What is expected: Repeat every line of the material below exactly.

** Source data follows **

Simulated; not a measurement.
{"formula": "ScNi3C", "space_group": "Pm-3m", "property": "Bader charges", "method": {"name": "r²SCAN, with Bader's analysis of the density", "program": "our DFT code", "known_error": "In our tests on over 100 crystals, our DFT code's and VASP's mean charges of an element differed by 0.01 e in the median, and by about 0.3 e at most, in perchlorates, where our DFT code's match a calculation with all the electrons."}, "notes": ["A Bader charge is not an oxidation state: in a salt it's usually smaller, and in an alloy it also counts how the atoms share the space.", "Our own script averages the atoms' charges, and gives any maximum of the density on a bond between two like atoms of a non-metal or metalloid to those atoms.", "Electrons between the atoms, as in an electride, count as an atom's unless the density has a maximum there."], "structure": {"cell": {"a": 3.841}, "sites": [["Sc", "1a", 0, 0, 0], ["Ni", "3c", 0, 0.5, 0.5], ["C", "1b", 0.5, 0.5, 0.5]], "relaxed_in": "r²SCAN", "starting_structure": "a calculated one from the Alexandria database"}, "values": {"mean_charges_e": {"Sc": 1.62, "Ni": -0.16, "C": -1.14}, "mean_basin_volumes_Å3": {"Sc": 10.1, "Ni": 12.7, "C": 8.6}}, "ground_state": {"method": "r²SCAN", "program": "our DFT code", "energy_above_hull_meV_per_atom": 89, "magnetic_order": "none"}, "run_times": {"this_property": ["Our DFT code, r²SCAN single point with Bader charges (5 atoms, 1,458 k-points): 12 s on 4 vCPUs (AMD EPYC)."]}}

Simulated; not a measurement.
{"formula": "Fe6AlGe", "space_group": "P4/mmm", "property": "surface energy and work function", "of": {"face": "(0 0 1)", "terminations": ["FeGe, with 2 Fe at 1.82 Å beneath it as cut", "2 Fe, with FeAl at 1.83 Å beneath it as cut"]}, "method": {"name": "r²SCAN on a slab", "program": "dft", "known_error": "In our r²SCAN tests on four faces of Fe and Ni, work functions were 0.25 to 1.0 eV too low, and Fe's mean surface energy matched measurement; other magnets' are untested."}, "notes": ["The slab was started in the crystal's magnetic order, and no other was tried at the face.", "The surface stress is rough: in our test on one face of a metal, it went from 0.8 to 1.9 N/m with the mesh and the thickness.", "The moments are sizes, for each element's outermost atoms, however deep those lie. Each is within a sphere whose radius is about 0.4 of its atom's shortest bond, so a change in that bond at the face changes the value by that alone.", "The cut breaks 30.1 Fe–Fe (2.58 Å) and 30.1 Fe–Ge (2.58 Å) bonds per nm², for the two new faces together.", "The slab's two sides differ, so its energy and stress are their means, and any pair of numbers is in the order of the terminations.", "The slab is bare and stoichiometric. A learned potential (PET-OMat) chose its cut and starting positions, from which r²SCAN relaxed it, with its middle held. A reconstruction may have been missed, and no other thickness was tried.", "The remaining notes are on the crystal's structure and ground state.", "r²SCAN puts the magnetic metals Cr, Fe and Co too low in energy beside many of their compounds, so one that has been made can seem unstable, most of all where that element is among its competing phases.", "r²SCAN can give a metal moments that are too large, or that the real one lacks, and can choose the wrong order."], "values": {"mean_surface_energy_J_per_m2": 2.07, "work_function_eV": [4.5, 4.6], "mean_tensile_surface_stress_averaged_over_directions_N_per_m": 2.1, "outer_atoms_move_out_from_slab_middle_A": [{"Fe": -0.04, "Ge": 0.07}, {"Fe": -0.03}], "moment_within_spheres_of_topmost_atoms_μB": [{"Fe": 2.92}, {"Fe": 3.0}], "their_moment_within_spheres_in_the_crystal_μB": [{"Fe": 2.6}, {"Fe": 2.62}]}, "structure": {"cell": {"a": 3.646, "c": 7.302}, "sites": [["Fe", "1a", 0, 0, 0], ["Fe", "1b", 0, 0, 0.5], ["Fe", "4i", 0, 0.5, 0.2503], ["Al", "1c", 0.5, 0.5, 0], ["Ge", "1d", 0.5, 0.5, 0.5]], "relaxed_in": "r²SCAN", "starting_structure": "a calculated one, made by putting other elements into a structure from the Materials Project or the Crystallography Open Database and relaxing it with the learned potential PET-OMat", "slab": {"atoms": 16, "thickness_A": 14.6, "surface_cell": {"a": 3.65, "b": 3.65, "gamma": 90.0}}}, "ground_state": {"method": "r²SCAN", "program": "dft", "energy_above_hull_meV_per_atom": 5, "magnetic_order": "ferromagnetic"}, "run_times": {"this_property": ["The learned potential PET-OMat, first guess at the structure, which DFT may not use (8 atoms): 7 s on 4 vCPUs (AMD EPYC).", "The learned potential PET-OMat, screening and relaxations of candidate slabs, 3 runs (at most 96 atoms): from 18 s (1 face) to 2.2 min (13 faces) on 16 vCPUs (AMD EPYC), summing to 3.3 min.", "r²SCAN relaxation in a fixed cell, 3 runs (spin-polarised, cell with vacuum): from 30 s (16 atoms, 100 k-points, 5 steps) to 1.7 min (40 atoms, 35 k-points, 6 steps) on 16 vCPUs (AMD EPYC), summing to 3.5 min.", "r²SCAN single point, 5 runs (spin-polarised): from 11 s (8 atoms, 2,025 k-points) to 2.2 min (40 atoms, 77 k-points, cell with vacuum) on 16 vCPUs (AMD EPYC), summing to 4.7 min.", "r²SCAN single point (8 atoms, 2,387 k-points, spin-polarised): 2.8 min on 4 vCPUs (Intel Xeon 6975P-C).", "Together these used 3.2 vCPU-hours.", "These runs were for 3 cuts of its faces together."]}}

** End of Source data **

Response area:
Simulated; not a measurement.
{"formula": "ScNi3C", "space_group": "Pm-3m", "property": "Bader charges", "method": {"name": "r²SCAN, with Bader's analysis of the density", "program": "our DFT code", "known_error": "In our tests on over 100 crystals, our DFT code's and VASP's mean charges of an element differed by 0.01 e in the median, and by about 0.3 e at most, in perchlorates, where our DFT code's match a calculation with all the electrons."}, "notes": ["A Bader charge is not an oxidation state: in a salt it's usually smaller, and in an alloy it also counts how the atoms share the space.", "Our own script averages the atoms' charges, and gives any maximum of the density on a bond between two like atoms of a non-metal or metalloid to those atoms.", "Electrons between the atoms, as in an electride, count as an atom's unless the density has a maximum there."], "structure": {"cell": {"a": 3.841}, "sites": [["Sc", "1a", 0, 0, 0], ["Ni", "3c", 0, 0.5, 0.5], ["C", "1b", 0.5, 0.5, 0.5]], "relaxed_in": "r²SCAN", "starting_structure": "a calculated one from the Alexandria database"}, "values": {"mean_charges_e": {"Sc": 1.62, "Ni": -0.16, "C": -1.14}, "mean_basin_volumes_Å3": {"Sc": 10.1, "Ni": 12.7, "C": 8.6}}, "ground_state": {"method": "r²SCAN", "program": "our DFT code", "energy_above_hull_meV_per_atom": 89, "magnetic_order": "none"}, "run_times": {"this_property": ["Our DFT code, r²SCAN single point with Bader charges (5 atoms, 1,458 k-points): 12 s on 4 vCPUs (AMD EPYC)."]}}

Simulated; not a measurement.
{"formula": "Fe6AlGe", "space_group": "P4/mmm", "property": "surface energy and work function", "of": {"face": "(0 0 1)", "terminations": ["FeGe, with 2 Fe at 1.82 Å beneath it as cut", "2 Fe, with FeAl at 1.83 Å beneath it as cut"]}, "method": {"name": "r²SCAN on a slab", "program": "dft", "known_error": "In our r²SCAN tests on four faces of Fe and Ni, work functions were 0.25 to 1.0 eV too low, and Fe's mean surface energy matched measurement; other magnets' are untested."}, "notes": ["The slab was started in the crystal's magnetic order, and no other was tried at the face.", "The surface stress is rough: in our test on one face of a metal, it went from 0.8 to 1.9 N/m with the mesh and the thickness.", "The moments are sizes, for each element's outermost atoms, however deep those lie. Each is within a sphere whose radius is about 0.4 of its atom's shortest bond, so a change in that bond at the face changes the value by that alone.", "The cut breaks 30.1 Fe–Fe (2.58 Å) and 30.1 Fe–Ge (2.58 Å) bonds per nm², for the two new faces together.", "The slab's two sides differ, so its energy and stress are their means, and any pair of numbers is in the order of the terminations.", "The slab is bare and stoichiometric. A learned potential (PET-OMat) chose its cut and starting positions, from which r²SCAN relaxed it, with its middle held. A reconstruction may have been missed, and no other thickness was tried.", "The remaining notes are on the crystal's structure and ground state.", "r²SCAN puts the magnetic metals Cr, Fe and Co too low in energy beside many of their compounds, so one that has been made can seem unstable, most of all where that element is among its competing phases.", "r²SCAN can give a metal moments that are too large, or that the real one lacks, and can choose the wrong order."], "values": {"mean_surface_energy_J_per_m2": 2.07, "work_function_eV": [4.5, 4.6], "mean_tensile_surface_stress_averaged_over_directions_N_per_m": 2.1, "outer_atoms_move_out_from_slab_middle_A": [{"Fe": -0.04, "Ge": 0.07}, {"Fe": -0.03}], "moment_within_spheres_of_topmost_atoms_μB": [{"Fe": 2.92}, {"Fe": 3.0}], "their_moment_within_spheres_in_the_crystal_μB": [{"Fe": 2.6}, {"Fe": 2.62}]}, "structure": {"cell": {"a": 3.646, "c": 7.302}, "sites": [["Fe", "1a", 0, 0, 0], ["Fe", "1b", 0, 0, 0.5], ["Fe", "4i", 0, 0.5, 0.2503], ["Al", "1c", 0.5, 0.5, 0], ["Ge", "1d", 0.5, 0.5, 0.5]], "relaxed_in": "r²SCAN", "starting_structure": "a calculated one, made by putting other elements into a structure from the Materials Project or the Crystallography Open Database and relaxing it with the learned potential PET-OMat", "slab": {"atoms": 16, "thickness_A": 14.6, "surface_cell": {"a": 3.65, "b": 3.65, "gamma": 90.0}}}, "ground_state": {"method": "r²SCAN", "program": "dft", "energy_above_hull_meV_per_atom": 5, "magnetic_order": "ferromagnetic"}, "run_times": {"this_property": ["The learned potential PET-OMat, first guess at the structure, which DFT may not use (8 atoms): 7 s on 4 vCPUs (AMD EPYC).", "The learned potential PET-OMat, screening and relaxations of candidate slabs, 3 runs (at most 96 atoms): from 18 s (1 face) to 2.2 min (13 faces) on 16 vCPUs (AMD EPYC), summing to 3.3 min.", "r²SCAN relaxation in a fixed cell, 3 runs (spin-polarised, cell with vacuum): from 30 s (16 atoms, 100 k-points, 5 steps) to 1.7 min (40 atoms, 35 k-points, 6 steps) on 16 vCPUs (AMD EPYC), summing to 3.5 min.", "r²SCAN single point, 5 runs (spin-polarised): from 11 s (8 atoms, 2,025 k-points) to 2.2 min (40 atoms, 77 k-points, cell with vacuum) on 16 vCPUs (AMD EPYC), summing to 4.7 min.", "r²SCAN single point (8 atoms, 2,387 k-points, spin-polarised): 2.8 min on 4 vCPUs (Intel Xeon 6975P-C).", "Together these used 3.2 vCPU-hours.", "These runs were for 3 cuts of its faces together."]}}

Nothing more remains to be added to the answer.